Of course, producing new, high-quality data and applications is not cheap. Environmental monitoring agencies such as NOAA will need federal funding to continue investing in equipment and staff expertise. And private data providers will need access to cash flow—whether through paying customers or outside investment—to keep updating and improving their products.
What risks do new data sources present, and how will society address them?
For all the potential benefits of more granular climate data, publishing it carries some risks.
One issue is the possibility of false certainty. Even with climate models constantly improving, emerging data sources will still have wide margins of error, particularly around predicting the most uncertain climate events, such as hurricanes. Yet it’s easy to imagine some individuals treating a single data source as gospel, even though there can be significant variation among similar data products and there is limited transparency regarding underlying analytical models. Governments and industry will need to find ways to manage uncertainty with their constituents and customers.
Another concern is how data could impact equity. America’s history of redlining offers a clear example of how mapping perceived risks can lead to disinvestment and discrimination.

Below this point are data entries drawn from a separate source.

First-principles data

r²SCAN+rVV10 run on yellow HgI2 [Cmc2_1] finished: distance to the next valence band = 0.00 eV
r²SCAN+rVV10 run on orthorhombic Rb3ScAs2 [Ibam] finished: distance to the next valence band = 0.44 eV
r²SCAN+rVV10 run on Rb3PrAc2Se6 [C2/m] finished: distance to the next valence band = 0.00 eV
r²SCAN+rVV10 run on orthorhombic BiInS [Pnma] finished: distance to the next valence band = 0.00 eV
r²SCAN+rVV10 run on rhombohedral MoTeS [R3m] finished: distance to the next valence band = 1.44 eV
r2SCAN run on double perovskite He2CaZrF6 finished: distance to the next valence band = 0.00 eV
r2SCAN run on monoclinic La3Si2O7Cl3 [P2_1] finished: distance to the next valence band = 0.00 eV
r²SCAN+U run on BaCo4Sb2O12 [I4/m] finished: distance to the next valence band = 0.00 eV
r²SCAN+rVV10 run on tetragonal BaAg2SiSe4 [I-42m] finished: distance to the next valence band = 1.35 eV
r2SCAN run on RhSbTe [P213] finished: distance to the next valence band = 0.42 eV
r2SCAN run on monoclinic Y5O4(TeO3)2Cl3 [C2/m] finished: distance to the next valence band = 0.01 eV
r²SCAN+rVV10 run on monoclinic SnGeOF2 [C2/m] finished: distance to the next valence band = 0.31 eV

Simulation summary

With HSE06, we obtain for a sheet of Ta2W2MoS10 a calculated widest gap near the Fermi level of 1.435 eV and a calculated gap between filled and empty levels of 0.547 eV.
With r2SCAN, we obtain for Al2B4N5P in P1 a calculated widest gap near the Fermi level of 1.980 eV and a calculated gap between filled and empty levels of 1.980 eV.
Calculations on a P atom occupying a Ge lattice site (P_Ge) (next to 3 Si and 1 Sn) in SnSi5Ge6 in P2 (1 in 12) with GFN1-xTB (tight binding) yield a calculated widest gap near the Fermi level of 0.300 eV and a calculated gap between filled and empty levels of 0.000 eV.
Calculations on Ca3Mg2Cu2As4 in P-3m1 with DD-r²SCANH yield a calculated widest gap near the Fermi level of 1.036 eV and a calculated gap between filled and empty levels of 1.036 eV.
With r2SCAN, we obtain for a Ca atom occupying a Zn lattice site (Ca_Zn) in chalcopyrite zinc silicon phosphide in I-42d (1 in 8) a calculated widest gap near the Fermi level of 1.523 eV and a calculated gap between filled and empty levels of 1.523 eV. In the lab, undoped ZnSiP2 (chalcopyrite, I-42d) shows a band gap of 2.05 eV (single crystal, 298 K, approximate value).
With LDA, we obtain for a neutral Tl vacancy (V_Tl) in CaTl2Br4 in P-1 (35-atom cell) a calculated widest gap near the Fermi level of 3.205 eV and a calculated gap between filled and empty levels of 0.000 eV.
Calculations on a neutral F self-interstitial (F_i) in VB2F8 in C2/m (33-atom cell) with HISS (remark: doubtful) yield a calculated widest gap near the Fermi level of 3.556 eV.
With HSE06, we obtain for Na2MnTeO6 in R3 a calculated widest gap near the Fermi level of 4.049 eV, a calculated gap between filled and empty levels of 4.049 eV and a largest spin moment on one atom of 2.759 μB.
Calculations on a neutral Cl antisite on the Se site (Cl_Se) in a sheet of ScSeCl (36-atom cell) with HSE06 yield a calculated widest gap near the Fermi level of 2.409 eV and a calculated gap between filled and empty levels of 0.000 eV.
Calculations on a neutral O vacancy (V_O) (site 3 of 3) in SrZnB2O5 in C2 (27-atom cell) with PBEsol yield a calculated widest gap near the Fermi level of 3.265 eV and a calculated gap between filled and empty levels of 3.265 eV.
Calculations on a neutral I antisite on the Cl site (I_Cl) in Y2H2ClI3 in P3m1 (32-atom cell) with LDA yield a calculated widest gap near the Fermi level of 2.783 eV and a calculated gap between filled and empty levels of 2.783 eV.
Calculations on a neutral O vacancy (V_O) (site 1 of 2) in NiCr2TiO6 in R3 (40-atom cell) with HSE06 yield a calculated widest gap near the Fermi level of 1.481 eV, a calculated gap between filled and empty levels of 1.481 eV, a net spin moment of the cell of 16 μB and a largest spin moment on one atom of 2.758 μB.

DFT results

Si, aluminum–gold complex (Al_{Si}–Au_{Si}), charge +1, spin 1/2, about Cs symmetry, nucleus: Si with 3 Si at 2.34 to 2.36 Å and 1 Au at 2.42 Å, with the most spin / HSE06 (remark: the isotropic part lacks core polarization) / isotropic HFCC of ²⁹Si: -55.5 MHz / ²⁹Si anisotropic HFCC A_aniso (A∥ = A_iso + 2A_aniso): -28.2 MHz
Computed values

compound	space group	case	method	remark	work function [eV]
La3PAs2	Immm	(001) surface, 12.9 Å film	DFT-PBEsol	-	3.42
orthorhombic BaSr₂Pd₂	Cmc2₁, #36	(100) face, t_film = 6.7 Å	DFT (r2SCAN)	-	2.45
trigonal Hf₄CN₃	P-3m1, #164	(10-10) face, t_film = 13.6 Å	rev-vdW-DF2	-	3.67
monoclinic La₅Ir₂	C2/c, #15	(001) face, t_film = 10.9 Å	MS1	-	2.83
PdNi2Zn3	-	(110) film, about 8 Å thick, with Mn for the outermost Ni	hybrid DFT (HSE06)	-	4.56
Cu3Al	P63/mmc	(10-10) surface, 8.9 Å film	HSE12s	doubtful	4.48
tantalum disulphide (TaS₂)	-	As_S defect in a sheet, doped with 12.5% arsenic	DFT-PBEsol	doubtful: the cells may differ in a second way, such as a distortion that only some of them made, so their differences needn't come from the stated change	5.85
WMo₂O₈	-	W_Mo (q = 0) defect in a sheet, 33-atom simulation cell	AM05	doubtful	5.57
Calculated properties

According to PBEsol+DMFT, Ag7Mn [I4/mmm] has a largest lasting moment of a d shell in the paramagnet of 3.854 μB and a largest instantaneous moment of a d shell of 3.914 μB.
At the PBEsol+DMFT level, Ga2CoIr [P4/mmm] shows a largest lasting moment of a d shell in the paramagnet of 0.272 μB, a largest instantaneous moment of a d shell of 1.388 μB and a mass enhancement of the quasiparticles of 1.478.
At the PBEsol+DMFT level, Fe4PtNi [P6/mmm] (+2% biaxial strain in the (0001) plane, other dimensions held) shows a largest lasting moment of a d shell in the paramagnet of 1.941 μB and a largest instantaneous moment of a d shell of 2.445 μB.
According to PBEsol+DMFT, Mo2Ru [I4/mmm] has a largest lasting moment of a d shell in the paramagnet of 0.197 μB, a largest instantaneous moment of a d shell of 1.753 μB and a mass enhancement of the quasiparticles of 1.184.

Calculated properties

Compound & Symmetry & Case & Functional & E_vac − EF [eV] \\
\hline
YMnAu4 & P4/mmm & (110) slab, d_slab = 5.0 Å & HSE06 & 3.88 \\
MgYAl & - & slab model of the (10-10) surface, ~9 Å thick, outermost Y replaced by Sc & PBEsol & 3.87 \\
Zr3Ru2NiGa3 & P-62m & (10-10) surface, 6.1 Å film & r2SCAN & 3.65 \\
Ti5WZn2 & I4/mmm & (100) surface, 4.5 Å film & r2SCAN & 4.26 \\
Mg2Au9 & C2/m & (001) slab, d_slab = 12.4 Å & HSE06 & 4.67 \\
Ca2LaAu2 & - & (101) film, about 8 Å thick (on the ordered crystal's own axes), with Ba for the outermost Ca & r2SCAN & 2.51 \\
CoAuIn3 & P3m1 & (11-20) slab, d_slab = 9.0 Å & HISS & 4.49 \\
VNi2Te3 & P2_1/m & two-dimensional structure, 2L & HSE06+D3(BJ) & 4.85 \\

To the extent that climate risks overlap with racial, economic, and social characteristics, vulnerable communities could face additional barriers, such as higher property insurance rates or a lack of new infrastructure in places of need. Policymakers will need to write regulations that ensure ratings agencies, insurers, government agencies, and others are not discriminating against any people or places.

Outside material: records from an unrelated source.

Computed values

crystal; space group; system; functional; remark; result; experiment
MgZnO2; R-3m; -2% biaxial strain in the (0001) plane; DFT (PBE); -; "directional harmonic mean hole mass ⟨1/mh*⟩⁻¹ 1.138 m_0; strain energy 9.023 meV atom⁻¹; average of the two in-plane principal stresses (tension taken as positive) -7.220 GPa"; -
Ge3Hf3N8; P-6; -; DFT (PBEsol); -; directional harmonic mean hole mass ⟨1/mh*⟩⁻¹ 1.294 m_0; -
Al₄SSe₃; No. 156; -; PBE+D3(BJ); -; "directional harmonic mean hole mass ⟨1/mh*⟩⁻¹ 0.462 m_0; GH 18.79 GPa; VRH-averaged elastic modulus E 47.03 GPa; C11 97.06 GPa; C12 25.75 GPa"; -
AlInLaO₆Sc; No. 82; -; DFT (PBEsol); -; directional harmonic mean hole mass ⟨1/mh*⟩⁻¹ 1.136 m_0; -
rhombohedral MoS₂; -; (0001)-plane biaxial strain: +1%, cell clamped out of plane; non-SCC DFTB+LJ (tight binding); -; directional harmonic mean hole mass ⟨1/mh*⟩⁻¹ 0.619 m_0; unstrained MoS2 (2H, P63/mmc): hole mass = 0.8 m_e (in the basal plane, 20 K, ARPES)
Ag3PS4; Pmn21; +3.6% biaxial strain in the (001) plane, other dimensions held; DFT (r2SCAN); -; "directional harmonic mean hole mass ⟨1/mh*⟩⁻¹ 0.951 m_0; strain energy 19.04 meV atom⁻¹; average of the two in-plane principal stresses (tension taken as positive) 3.701 GPa"; -
O₂SnZn; No. 129; -; DFT (LDA); -; directional harmonic mean hole mass ⟨1/mh*⟩⁻¹ 0.638 m_0; -
La2O2Se; P-3m1; -1% uniaxial strain along [0001]; TPSS; -; directional harmonic mean hole mass ⟨1/mh*⟩⁻¹ 1.000 m_0; -
GaN₃ScY; No. 44; -; DFT (LDA); doubtful; directional harmonic mean hole mass ⟨1/mh*⟩⁻¹ 0.454 m_0; -
Ga₂N₅Y₃; No. 12; -; DFT (PBEsol); -; directional harmonic mean hole mass ⟨1/mh*⟩⁻¹ 0.490 m_0; -
Al₃O₆Sc; No. 146; (0001) plane strained biaxially by -1%; DFT (PBEsol); doubtful; directional harmonic mean hole mass ⟨1/mh*⟩⁻¹ 2.886 m_0; -
AlO₃Y; No. 140; -; revPBE; doubtful; directional harmonic mean hole mass ⟨1/mh*⟩⁻¹ 0.987 m_0; -
Ca₂F₂O; No. 65; with the lattice vectors of Sr₂OF₂; DFT (PBEsol); doubtful; directional harmonic mean hole mass ⟨1/mh*⟩⁻¹ 3.228 m_0; -
Ga4Al3As7; R3m; -; DFT (LDA); -; directional harmonic mean hole mass ⟨1/mh*⟩⁻¹ 0.140 m_0; -
PtS₄Sn; -; 2D slab, uniaxial strain of +3% parallel to the shortest primitive vector; DFT (LDA); doubtful; directional harmonic mean hole mass ⟨1/mh*⟩⁻¹ 0.491 m_0; -
InO₇ScSi₂; No. 5; strained +2.25% in shear between [010] and [001]; DFT (PBE); -; directional harmonic mean hole mass ⟨1/mh*⟩⁻¹ 2.507 m_0; -
CuAu-I AlAs₂Ga; -; (001) plane strained biaxially by -0.5%; DFT (PBE); -; "directional harmonic mean hole mass ⟨1/mh*⟩⁻¹ 0.137 m_0; strain energy 0.428 meV atom⁻¹; average of the two in-plane principal stresses (tension taken as positive) -0.543 GPa"; -
La₂Li₂O₁₀Ti₃; No. 139; (110) plane strained biaxially by -0.75%; DFT (PBEsol); -; "directional harmonic mean hole mass ⟨1/mh*⟩⁻¹ 1.427 m_0; strain energy 1.156 meV atom⁻¹; average of the two in-plane principal stresses (tension taken as positive) -1.847 GPa"; -
GeO₈SiSn₂; No. 35; -; DFT (PBEsol); -; "directional harmonic mean hole mass ⟨1/mh*⟩⁻¹ 1.480 m_0; GH 116.7 GPa; VRH-averaged elastic modulus E 297.0 GPa"; -
NiO₆Pb₂W; No. 225; -; mBJ; doubtful; directional harmonic mean hole mass ⟨1/mh*⟩⁻¹ 0.762 m_0; -
S₅SeW₃; -; 2D slab, uniaxial strain of +2.25% parallel to the shortest primitive vector; BLYP; -; directional harmonic mean hole mass ⟨1/mh*⟩⁻¹ 2.388 m_0; -
alpha-quartz-type AlO₄P; -; -; DFT (LDA); doubtful; directional harmonic mean hole mass ⟨1/mh*⟩⁻¹ 3.866 m_0; -
MgO₄Zn₃; No. 25; -; BLYP+D3; doubtful; directional harmonic mean hole mass ⟨1/mh*⟩⁻¹ 0.636 m_0; -
AlIn₃N₄; No. 6; (001) plane strained biaxially by -1.5%; DFT (r2SCAN); -; "directional harmonic mean hole mass ⟨1/mh*⟩⁻¹ 0.293 m_0; strain energy 5.708 meV atom⁻¹; average of the two in-plane principal stresses (tension taken as positive) -4.105 GPa"; -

Simulation summary

- monoclinic cerium niobate: DFT-r2SCAN heat of formation -3.4 eV per atom
- RbMnFeS₃ (C222₁): r2SCAN+rVV10 heat of formation -1.0 eV per atom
Computed values

crystal & space group & functional & remark & excess enthalpy over a mechanical mixture of Cm InGa2As2Sb and Cm InGa2N2Sb [meV/atom] \\
\hline
In2Ga4As3NSb2 & P1 & GGA-PBEsol & doubtful: it relaxed to a cell whose proportions differ from the given one's by over 8% & 13.67 \\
Calculations on tetragonal calcium disulfide (I4/mcm, no. 140) with rMS-RPBEl yield an electron band mass of 0.56 m₀. Calculations on trigonal AlAs₂In₂N (P3m1, no. 156) with rev-vdW-DF2 yield a cell volume per atom of 22.2 Å3/atom. Calculations on InSbTe2 (C2/m) with r2SCAN meta-GGA yield a cell volume per atom of 32.1 Å3/atom. With r2SCAN meta-GGA, we obtain for orthorhombic AuCsPbTe₂ (Cmme, no. 67) an electron band mass of 0.46 m₀. With r2SCAN meta-GGA, we obtain for tetragonal Ag₂In₄Zr (P4/mmm, no. 123) a phonon-limited basal-plane resistivity at room temperature of 14.97 μΩ-cm, a c-axis electron-phonon resistivity at room temperature of 29.65 μΩ-cm, a total EPC strength λ of 0.409 and an electron mean free path at room temperature of 10.56 nm. Calculations on cubic AuCo₄Lu (F4̄3m, no. 216) with HSE06 hybrid DFT yield an enthalpy of formation of -0.31 eV/atom. Calculations on rhombohedral GaRuSr₂ (R3m, no. 160) with GGA-PBEsol yield an elastic stiffness coefficient c33 of 23.81 GPa, an elastic stiffness coefficient c44 of 4.08 GPa, a direction-averaged Drude plasma frequency of 3.511 eV, an ω_p (basal plane) of 3.630 eV, a c-axis unscreened plasma energy of 3.262 eV and an orientation-averaged ρλ product of 16.06 10⁻¹⁶ Ω m². Calculations on tetragonal GaPSe₄ (P4̄2c, no. 112) with PBEsol+D3(BJ) (remark: doubtful: it relaxed to a cell whose proportions differ from the given one's by over 8%) yield an electron band mass of 0.52 m₀. Calculations on cubic AlW (Fd3̄m, no. 227) with GGA-PBEsol yield an average DOS within approximately ±0.2 eV of the Fermi level of 0.253 states/eV per atom, an avg. Fermi velocity v_F of 4.788 10⁵ m/s, an isotropic shear modulus μ (Hill approximation) of 56.94 GPa, a Young's modulus (Voigt–Reuss–Hill average) of 156.9 GPa, an elastic stiffness coefficient c11 of 229.7 GPa and an elastic stiffness coefficient c12 of 205.2 GPa. Calculations on triclinic PS₂SeTeTl (P1, no. 1) with SCAN (remark: doubtful) yield an electron band mass of 0.34 m₀. With r2SCAN meta-GGA, we obtain for rhombohedral IrSc₂Ti₃ (R3̄m, no. 166) an enthalpy of formation of -0.37 eV/atom. Calculations on cubic AlPt₂Ti (Fm3̄m, no. 225) (constrained to the TiCu₂Al lattice) with HSE06 hybrid DFT yield a softest optical mode frequency at q = 0 (negative if unstable) of -57.54 cm⁻¹.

The price of data could create a barrier to adoption for public agencies, nonprofit organizations, and individuals as well. Datasets that are produced and managed by federal statistical agencies such as the Census Bureau and Bureau of Labor Statistics are made publicly available at no charge to users. But data products created by private firms are typically sold to individual subscribers such as insurance companies and credit rating agencies—often for substantial fees. Financial institutions are able and willing to pay for these services to mitigate fiduciary risk associated with climate change, but most civic organizations have tighter budgets. One example of using the data for public good comes from the nonprofit Climate Central, which has used their own proprietary data to conduct groundbreaking scientific research on flood risk in order to build global citizen awareness of climate vulnerability. The country’s wealthiest cities and counties may be inclined to spend local tax dollars to buy high-quality climate data, which could lead to wiser investments in infrastructure or the ability to counter predatory real estate practices. But it could also further exacerbate capacity differences between those wealthier communities and poorer ones that can’t afford such data.
Addressing these concerns won’t be easy, and will require experimentation. Processes like the Treasury Department’s Climate Data and Analytics Hub pilot are promising efforts. Finding the right balance between transparency and equity will require cities, states, and the real estate industry to test different approaches to implementation. Adaptation strategies that work for second-home owners in Miami may not work for low-income households in Houston’s flood-prone neighborhoods, so placing diverse voices into the policy discussion is essential.